After a night gazing at the Northern Lights, we’d head out to the shores of the Hudson Bay in search of the white giants. Once spotted, the guides—with 30 years of experience between them—create a game plan: how we’ll approach, the best angles for photography, and so on. On the approach, the group is in total silence, letting the bear know that we mean no harm. After everyone has their snaps, we leave the same way, quiet as we go.
How was this different—or similar—to other experiences you’ve had shooting wildlife?
Other than being chillier, it was the intimacy that struck me. In such a silent world—snow snuffles out sound—the stillness creates a magical, ethereal feeling to the air. Photographically, it’s a dream. The crisp, cool air results in super sharp images, with the light interacting with every single snowflake.
Your images capture a seemingly whimsical, friendly side of the polar bears. How did you find their temperament?
Contrary to popular belief, polar bears are incredibly calm, sociable animals. Never at any point did we feel threatened, only honored to share their home with them.
Is there any one moment that stands out as particularly memorable that you’d like to share?
The first encounter, without a doubt. With the magical Arctic sunset came our first bear, a subadult male. Coming out of the willow bushes, he laid down on the frozen river, directly facing us. My first 10 shots were blurry, as I was shaking with pure excitement. His stare was incredibly intense; he was looking at me.

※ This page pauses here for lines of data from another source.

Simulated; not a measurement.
{"formula": "GaPSe4", "space_group": "P-42c", "property": "band gap", "method": {"name": "HSE06, without phonons or spin–orbit coupling, but for the values that name the coupling", "program": "dft", "known_error": "In our tests on 150 semiconductors to which it gave 1 to 4 eV, HSE06 missed the measured gap by 0.3 eV on average, and was up to about 1 eV too narrow in ionic ones."}, "values": {"band_gap_eV": 2.32, "gap_type": "indirect", "valence_top_at": "M", "conduction_bottom_at": "Γ", "least_direct_gap_eV": 2.47, "least_direct_gap_at": "Γ", "band_gap_with_spin_orbit_eV": 2.32}, "structure": {"cell": {"a": 6.111, "c": 8.85}, "sites": [["Ga", "2a", 0, 0, 0.25], ["P", "2b", 0.5, 0, 0.25], ["Se", "8n", 0.202, 0.2717, 0.6102]], "relaxed_in": "r²SCAN+rVV10", "starting_structure": "a calculated one, made by putting other elements into a structure from the Materials Project or the Crystallography Open Database and relaxing it with the learned potential PET-OMat"}, "ground_state": {"method": "r²SCAN+rVV10", "program": "dft", "energy_above_hull_meV_per_atom": 13, "band_gap_eV": 1.68, "magnetic_order": "none"}, "notes_on_the_results": {"notes": ["Spin–orbit coupling doesn't change the gap in r²SCAN on this structure, and so is taken not to change HSE06's.", "The remaining notes are on the crystal's structure and ground state.", "The crystal lies 13 meV per atom above another structure of this formula, one built by analogy with a form of GaPS₄, in space group P2_1/c."]}, "run_times": {"this_property": ["HSE06 single point with band energies (12 atoms, 32 k-points, bands at 2 k-points): 36 s on 16 vCPUs (AMD EPYC).", "r²SCAN single point, 2 runs (12 atoms): 12 s (36 k-points) and 20 s (108 k-points) on 4 vCPUs (AMD EPYC).", "r²SCAN single point with band energies, 2 runs (12 atoms, 36 k-points): 19 s (bands at 12 k-points) and 22 s (bands at 42 k-points) on 4 vCPUs (AMD EPYC).", "r²SCAN+SOC single point with band energies (12 atoms, 36 k-points, with a search for the band edges over many further k-points): 48 s on 16 vCPUs (AMD EPYC).", "Together these used 27 vCPU-minutes.", "Of these, the runs added for a study of the band edges with spin–orbit coupling (methods run: r²SCAN, r²SCAN+SOC) used 18 vCPU-minutes.", "A calculation may also rest on runs that weren't added for it."]}}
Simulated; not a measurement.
{"formula": "Rb2KInCl6", "space_group": "P2_1/c", "property": "electric field gradients and quadrupole couplings", "method": {"name": "r²SCAN+rVV10", "program": "dft", "known_error": "In our tests on 74 crystals, 83 quadrupole couplings of various elements lay typically 10% from the measured ones, and within 25% four times in five, though small ones can be far off."}, "notes": ["The gradients are for atoms at rest. Vzz is the tensor's principal value of largest size. A coupling is the size of eQVzz/h, for the isotope's tabulated quadrupole moment Q (Stone, IAEA, INDC(NDS)-0833, 2021). A site's number counts its element's sites in the structure's order.", "Spin–orbit coupling is left out, which can move the gradients at and beside In. In our tests it moved some heavy elements' by next to nothing, and Bi's in Bi₂Se₃ by over half.", "The remaining notes are on the crystal's structure and ground state.", "The gap of a halide in r²SCAN+rVV10 is typically 25 to 35% too narrow, by our tests."], "caution": "The crystal's structure or ground state is in some doubt; see the notes after the results.", "structure": {"cell": {"a": 7.326, "b": 7.788, "c": 12.953, "beta": 124.56}, "sites": [["Rb", "4e", 0.2767, 0.0725, 0.7523], ["K", "2a", 0, 0, 0], ["In", "2d", 0.5, 0, 0.5], ["Cl", "4e", 0.1838, 0.0208, 0.2725], ["Cl", "4e", 0.2581, 0.6734, 0.043], ["Cl", "4e", 0.3766, 0.2231, 0.0461]], "relaxed_in": "r²SCAN+rVV10", "starting_structure": "a calculated one from the Alexandria database"}, "values": {"sites": {"Rb": {"Vzz_1e21_V_per_m2": -1.8, "asymmetry": 0.11, "isotope": "87Rb", "quadrupole_coupling_size_MHz": 5.81, "highest_NQR_line_MHz": 2.91}, "K": {"Vzz_1e21_V_per_m2": 0.4, "asymmetry": 0.52, "isotope": "39K", "quadrupole_coupling_size_MHz": 0.581, "highest_NQR_line_MHz": 0.303}, "In": {"Vzz_1e21_V_per_m2": 1.01, "asymmetry": 0.54, "isotope": "115In", "quadrupole_coupling_size_MHz": 18.9, "highest_NQR_line_MHz": 3.07}, "Cl1": {"Vzz_1e21_V_per_m2": 11.2, "asymmetry": 0.09, "Vzz_axis": "towards a neighbouring In", "isotope": "35Cl", "quadrupole_coupling_size_MHz": 22.0, "highest_NQR_line_MHz": 11.0}, "Cl2": {"Vzz_1e21_V_per_m2": 10.9, "asymmetry": 0.08, "Vzz_axis": "towards a neighbouring In", "isotope": "35Cl", "quadrupole_coupling_size_MHz": 21.5, "highest_NQR_line_MHz": 10.8}, "Cl3": {"Vzz_1e21_V_per_m2": 11.0, "asymmetry": 0.14, "Vzz_axis": "towards a neighbouring In", "isotope": "35Cl", "quadrupole_coupling_size_MHz": 21.6, "highest_NQR_line_MHz": 10.9}}}, "ground_state": {"method": "r²SCAN+rVV10", "program": "dft", "energy_above_hull_meV_per_atom": 14, "magnetic_order": "none"}, "notes_on_the_results": {"notes": ["By Löwdin's projections, Cl1's p orbital along the axis of Vzz holds 1.73 electrons, and the two across it 1.94 each on average; Cl2's p orbital along the axis of Vzz holds 1.73 electrons, and the two across it 1.94 each on average; Cl3's p orbital along the axis of Vzz holds 1.74 electrons, and the two across it 1.94 each on average. These counts move charge from anions to cations, so they compare only between sites with like neighbours, and to about 0.03 electron. In our tests such counts followed large changes of a gradient, but not always those of about 10%.", "The remaining notes are on the crystal's structure and ground state.", "Learned potentials relaxed some other structures of this formula and put them higher, and DFT didn't calculate them, so one may still be lower."]}, "run_times": {"this_property": ["r²SCAN+rVV10 single point with electric field gradients (20 atoms, 72 k-points): 6 s on 16 vCPUs (AMD EPYC).", "r²SCAN+rVV10 single point (20 atoms, 72 k-points): 9 s on 16 vCPUs (AMD EPYC).", "Together these used 4.0 vCPU-minutes."]}}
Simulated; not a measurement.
{"formula": "AgGaSe2", "space_group": "I-42d", "property": "relaxed structure and ground state", "method": {"name": "PBE+D3", "program": "dft", "in_general": "The crystal is relaxed with density functional theory in a plane-wave PAW code, using PBE+D3, with spin. That is PBE, a GGA functional, with the D3(BJ) correction for dispersion forces. DFT starts from a learned potential's guess (PET-MAD or PET-OMat) where that lies near the starting structure, and from the starting structure too where the guess goes far. A few collinear magnetic orders are tried wherever a moment survives, and the relaxation keeps the starting symmetry unless such an order lowers it. All this is at 0 K, for perfectly ordered crystals, without zero-point energy, spin–orbit coupling or a Hubbard U."}, "structure": {"cell": {"a": 5.98, "c": 11.033}, "sites": [["Ag", "4a", 0, 0, 0], ["Ga", "4b", 0, 0, 0.5], ["Se", "8d", 0.2776, 0.25, 0.125]], "relaxed_in": "PBE+D3", "starting_structure": "a measured one from the Crystallography Open Database", "before_relaxation": {"space_group": "I-42d", "cell": {"a": 5.973, "c": 10.88}, "sites": [["Ag", "4a", 0, 0, 0], ["Ga", "4b", 0, 0, 0.5], ["Se", "8d", 0.27, 0.25, 0.125]]}}, "values": {"volume_Å3_per_atom": 24.66, "density_g_per_cm3": 5.65, "formation_energy_eV_per_atom": -0.398, "band_gap_eV": 0.32, "least_direct_gap_eV": 0.32, "magnetic_order": "none"}, "measured": ["Measured at an unlisted temperature: a = 5.973 Å and c = 10.880 Å (Hahn et al., Zeitschrift für anorganische und allgemeine Chemie, 1953; COD 1509351). The relaxed volume is 1.6% larger. In the measured cell, the relaxed fractional coordinates put every atom within 0.05 Å of its measured place."], "notes_on_the_results": {"notes": ["Relaxed AgGaSe₂: space group I-42d, 8 atoms in the primitive cell, 24.66 Å³ per atom, 5.65 g/cm³", "Neighbours: Ag has 4 Se at 2.63 Å [AgSe₄ tetrahedron, angles 106 to 117°]. Ga has 4 Se at 2.43 Å [GaSe₄ tetrahedron]. Se has 2 Ga at 2.43 Å and 2 Ag at 2.63 Å.", "Formation energy: −0.398 eV per atom, from fcc Ag (space group Fm-3m), α-Ga (space group Cmce) and trigonal Se (space group P3_121).", "Magnetism: no moments survive from a start with parallel spins.", "Band gap (PBE+D3): 0.32 eV, direct, at Γ."]}, "run_times": {"this_calculation": ["PBE+D3 single point, 5 runs (8 atoms): from 3 s (75 k-points, light settings) to 29 s (75 k-points, spin-polarised) on 4 vCPUs (Intel Xeon), summing to 75 s.", "PBE+D3 relaxation (8 atoms, 5×5×5 k-mesh, 5 steps): 34 s on 4 vCPUs (Intel Xeon).", "PBE+D3 single point with band energies, 3 runs (8 atoms, 147 k-points): from 6 s to 18 s (both of those: bands at 3 k-points) on 4 vCPUs (Intel Xeon), summing to 42 s.", "s-dftd3, D3 dispersion energies at several volumes (8 atoms): 2 s on 4 vCPUs (AMD EPYC).", "Together these used 10 vCPU-minutes."]}}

Why do you think opportunities like this are so important for photographers like yourself?
As a photographer, it’s my responsibility to relay and showcase these remote, wild places to people. Moreover, these bears are on the edge of climate change. Telling their story is imperative to their survival. Companies such as Churchill Wild are are integral to that; they enable photographers, such as myself, to tell the stories.
What do you hope the public takes away from your work?
It’s my hope that anyone looking at my work, takes the time to really look at the images—to properly feel the moment as I felt it.
What’s your advice to people that want to help these animals who are facing such peril?
Get inspired, use your voice. For the majority, it’s the “not knowing” that causes the greatest dangers. For every small change we all make—whether that’s cycling to work or offsetting your carbon emissions—these bears benefit.
As I write this, I’m currently in the mountains of Morocco working on a project with IFAW, on the endangered Barbary macaque. Just as with the bears, their greatest threat is caused by people, a theme that runs throughout nearly all animals in peril.